Emerging markets were another bright spot and, should the consensus weakness in the USD play out, we believe this area could continue to be a long-term winner. This putative asset class (Asian tech stocks excepted) has been a 15-year asset allocation disappointment for active managers. Accordingly, there is scope for corporate profits and valuations to rise in coming years. Our Japan exposure, triple-weighted at 14% versus 5% for the index, detracted modestly from relative returns in the quarter, though it was a positive driver for the full year. The short-term underperformance was due to yen weakness. Encouragingly underlying corporate restructuring continues to accelerate, propelled by the industrious efforts of activist investors. The strategy has bet heavily on underperforming Japanese companies (in terms of depressed Return on Asset (ROA) ratios) that are capable of dramatic improvement. The list is long: more than 50 strategy holdings. This diversification captures a spectrum of businesses from those where change is well established to those still exhibiting “value-trap” characteristics. Activist co-investors however are a point of commonality, meaning the profitability pressure on firms is increasing.


2025 Performance Review


As noted above the year as a whole has played out very much in favour of the strategies diversified exposures. The US underweight paid off most of the year, reinforced by USD weakness. With the US still comprising a 64% weight in the ACWI index (vs. the strategies weight of 35%), there remains clear scope for further declines. Stock picks in the US – ranging from Micron (+240%) to Citigroup (+70%) to Seagate (+225%) to Millicom International (+121%) to Warrior Met Coal (+63%) – added close to 1000 bps of country outperformance, suggesting that there has been a material broadening in returns in the US market from the narrow Mag-7-dominated environment to which investors have become accustomed. Emerging markets was the largest geographic contributor (+69% for the year vs 34% for the index), with both the allocation overweight to the region and successful stock picks adding to the positive result. Several underlying exposures contributed to the strong emerging markets contribution with the majority of the relative outperformance driven by South African PGMs – Impala Platinum (+243%), Sibanye Stillwater (+360%), and Northam Platinum (+298%) – and idiosyncratic stock picks in Korea such as SK hynix (+287%), Samsung (111%), and Shinhan Financial Group (+71%), along with strong results in India, Mexico and Sri Lanka.
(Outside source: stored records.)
amorphous 71.1SnO₂·20.5Al₂O₃·8.4TiO₂
functional: ML-DFT-r2SCAN
remark: a learned potential made the glass
energy of formation per atom: -2.3 eV atom⁻¹

amorphous As20S80
functional: ML-r2SCAN+D3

In contrast with the quarterly results reported above, the Japanese overweight has been positive for the year, with strong performance at several underlying holdings such as Toyo Seikan Group (+65%), Fuji Media Holdings (+117%), Aichi Financial Group (90%) and Tosei Corporation (+41%), but partially offset by yen weakness. It seems likely there will be further interest rate increases in Japan in 2026, which should be a tailwind for Japanese investments via yen strengthening. Notwithstanding the portfolio’s IT sector underweight, the strategies IT stocks surged 83% versus an index average return of 26%. Our significant underweight to healthcare helped the strategy as the sector had a poor year by its standards. Overweights to financials and metals and mining helped and were further boosted by strong individual stock performance, as noted above. Favoured sectors hosted many individual shares up more than 100%, and for the first time in several years the strategies significant underweight exposure to Mag-7 shares helped, as investments like Microsoft and Apple took a “breather”.


Outlook


Of course, after a strong performance year, the critical question concerns the outlook, and as we all know prediction is notoriously difficult, especially about the future! After a decade in which “growth” has been the dominant style, an inevitable consequence is that valuation spreads have become very extended. The extent to which this has occurred is greatly hidden by generally accepted accounting principles (which capitalise capex), as well as the elevated present “spread” of operating margins. As a rule of thumb, the range of valuations when expressed in the more reliable form of enterprise values to sales is approximately 100-fold, almost certainly a record in the history of capitalism. Amongst firms that might be pejoratively labelled as “value traps”, a reliable valuation floor is approximately one-third of annual sales. In the favoured growth stratosphere, the same ratio can produce an equivalent figure of no less than 30 times annual sales, or more. Of course, value spreads have been high for some time but have not as yet meaningfully converged. Should this occur it is likely to be a multi-year process.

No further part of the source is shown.